Thursday 30 January 2014

What's Your Privacy Worth?

Many of our worst fears were confirmed in 2013, when evidence came to light that our governments were spying on us on an unprecedented scale. Edward Snowden blew the whistle on the extent of spying going on in America, it later became apparent that other governments all over the world had been spying on each other, their own citizens, and even other countries citizens.

Literally everyone is at it. Any government with the means to collect data on its citizens is already doing so and, perhaps, it was stupid of us to assume otherwise! We have sleep walked into an Orwellian state and the general public don't really seem to care all that much. After all, if you aren't doing anything wrong then I guess you don't have to worry, right? Wrong. Privacy has an innate value regardless of your intentions or actions.
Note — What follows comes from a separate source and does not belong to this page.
Simulation summary

Within r²SCAN+rVV10, rhombohedral La<sub>8</sub>CSe<sub>4</sub>S<sub>3</sub> in R-3m is found to have an electrons per atom (filled shells, La 5d) of 2.0, an electrons per atom (filled shells, La 4f) of 0.2, a band centre from the Fermi level (filled shells, La 4f) of -2.46 eV, an electrons per atom (filled shells, C 2p) of 3.1, a band centre from the Fermi level (filled shells, C 2p) of -1.77 eV and an electrons per atom (filled shells, Se 4p) of 4.5. Cs2InI5 in I4mm was studied in r²SCAN+rVV10, where its electrons per atom (filled shells, Cs 5p) equals 6.0, its band centre from the valence band top (filled shells, Cs 5p) equals -7.52 eV, its electrons per atom (filled shells, In 5s) equals 1.1, its band centre from the valence band top (filled shells, In 5s) equals -5.53 eV, its electrons per atom (filled shells, In 5p) equals 1.7 and its electrons per atom (filled shells, I 5p) equals 5.4. tetragonal Ni<sub>2</sub>PdSe<sub>2</sub> in I4/mmm was studied in DFT (r2SCAN), where its electrons per atom (filled shells, Ni 3d) equals 8.8, its band centre from the Fermi level (filled shells, Ni 3d) equals -2.05 eV, its electrons per atom (filled shells, Pd 4d) equals 9.3, its band centre from the Fermi level (filled shells, Pd 4d) equals -2.77 eV, its electrons per atom (filled shells, Se 4p) equals 4.5 and its band centre from the Fermi level (filled shells, Se 4p) equals -4.78 eV. Within r²SCAN+rVV10, NaSrTbCl6 in P-31c is found to have an electrons per atom (filled shells, Tb 5d) of 1.6, an electrons per atom (filled shells, Cl 3p) of 5.6 and a band centre from the valence band top (filled shells, Cl 3p) of -1.05 eV. LaTa2Ir2 in I4/mmm was studied in DFT (r2SCAN), where its electrons per atom (filled shells, Ir 5d) equals 7.8 and its band centre from the Fermi level (filled shells, Ir 5d) equals -3.80 eV. Within DFT (r2SCAN), Mg2TiRh4Ge in P4/mmm is found to have an electrons per atom (filled shells, Ti 3d) of 2.7, a band centre from the Fermi level (filled shells, Ti 3d) of -3.03 eV, an electrons per atom (filled shells, Rh 4d) of 8.6, a band centre from the Fermi level (filled shells, Rh 4d) of -3.15 eV, an electrons per atom (filled shells, Ge 4s) of 1.4 and a band centre from the Fermi level (filled shells, Ge 4s) of -10.13 eV. Within DFT (r2SCAN), rhombohedral Sr<sub>3</sub>MgAl<sub>8</sub> in R3m is found to have an electrons per atom (filled shells, Al 3p) of 2.5 and a band centre from the Fermi level (filled shells, Al 3p) of -2.75 eV. Within DFT (r2SCAN), hexagonal Ti<sub>6</sub>GeBi<sub>2</sub> in P-62m is found to have an electrons per atom (filled shells, Ti 3d) of 3.0, a band centre from the Fermi level (filled shells, Ti 3d) of -1.64 eV, an electrons per atom (filled shells, Ge 4s) of 1.3, a band centre from the Fermi level (filled shells, Ge 4s) of -9.68 eV, an electrons per atom (filled shells, Ge 4p) of 3.3 and a band centre from the Fermi level (filled shells, Ge 4p) of -3.46 eV. K2PbCl8 in C2/m was studied in r²SCAN+rVV10, where its electrons per atom (filled shells, K 3p) equals 6.0, its band centre from the valence band top (filled shells, K 3p) equals -11.50 eV, its electrons per atom (filled shells, Pb 6s) equals 1.3, its band centre from the valence band top (filled shells, Pb 6s) equals -7.85 eV, its electrons per atom (filled shells, Pb 6p) equals 1.6 and its electrons per atom (filled shells, Cl 3p) equals 5.4. orthorhombic YBiPdSe<sub>3</sub> in Cmcm was studied in r²SCAN+rVV10, where its electrons per atom (filled shells, Se 4p) equals 4.6 and its band centre from the Fermi level (filled shells, Se 4p) equals -3.20 eV. Within r²SCAN+U, triclinic Tl<sub>2</sub>HgUI<sub>6</sub> in P1 is found to have an electrons per atom (filled shells, U 5f) of 2.8, a band centre from the valence band top (filled shells, U 5f) of -0.77 eV, an electrons per atom (filled shells, I 5p) of 5.2 and a band centre from the valence band top (filled shells, I 5p) of -1.29 eV. Within r²SCAN+U, triclinic Na<sub>2</sub>Co(SeO<sub>4</sub>)<sub>2</sub>·2H<sub>2</sub>O in P-1 is found to have an electrons per atom (filled shells, O 2p) of 5.0 and a band centre from the valence band top (filled shells, O 2p) of -3.17 eV.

I don't want someone sifting through my emails, not because I have divulged within my plans to blow up parliament, but because they are my personal emails. I refute the argument that the government has the right to all my private data in the name of terror. That isn't what this is about. How big a threat are terrorists, really? You have more chance of dying in a plane crash than being involved in an act of terror. I'm not saying we shouldn't be vigilant, of course we should go after these guys and hold them accountable for their awful actions.


At what cost, though? Slowly our freedoms are diminishing, bit by bit, usually in the name of terrorism or protecting children. No one really bats an eye lid because the steps are incremental. Where does this lead us? At which point does the government stop enforcing new laws that affect our privacy and freedom?

Would you trade total lack of privacy, to the point where only your thoughts are truly private, in exchange for total safety from criminals? I know I wouldn't. The sad thing is we are basically already there. We now know that governments have approached all major software companies requesting they put back doors into their systems allowing for easy access. Even the creator of Linux, an operating system regarded to be the very essence of freedom, recently disclosed that he was approached by the US government to compromise the system.

This isn't some dystopian novel, this is actually happening right now. Freedom and privacy as our great grand parents would have known it is all but gone. If you want to go back to a simpler time you pretty much have to abandon technology and go and live in the woods. It's not too late to change things, remember this is a democracy. If enough people make enough noise about issues like this the government have to take notice. If they don't then we are in for a revolution.

You might at this point be thinking I am some kind of lunatic conspiracy theorist, I am not. Too many people regard the law as gospel, and think of the government almost as a deity. The government is here to serve us, not the other way round. Just because a law exists certainly does not make it right. Wake up. Demand change now or it is our children who will have to deal with the consequences.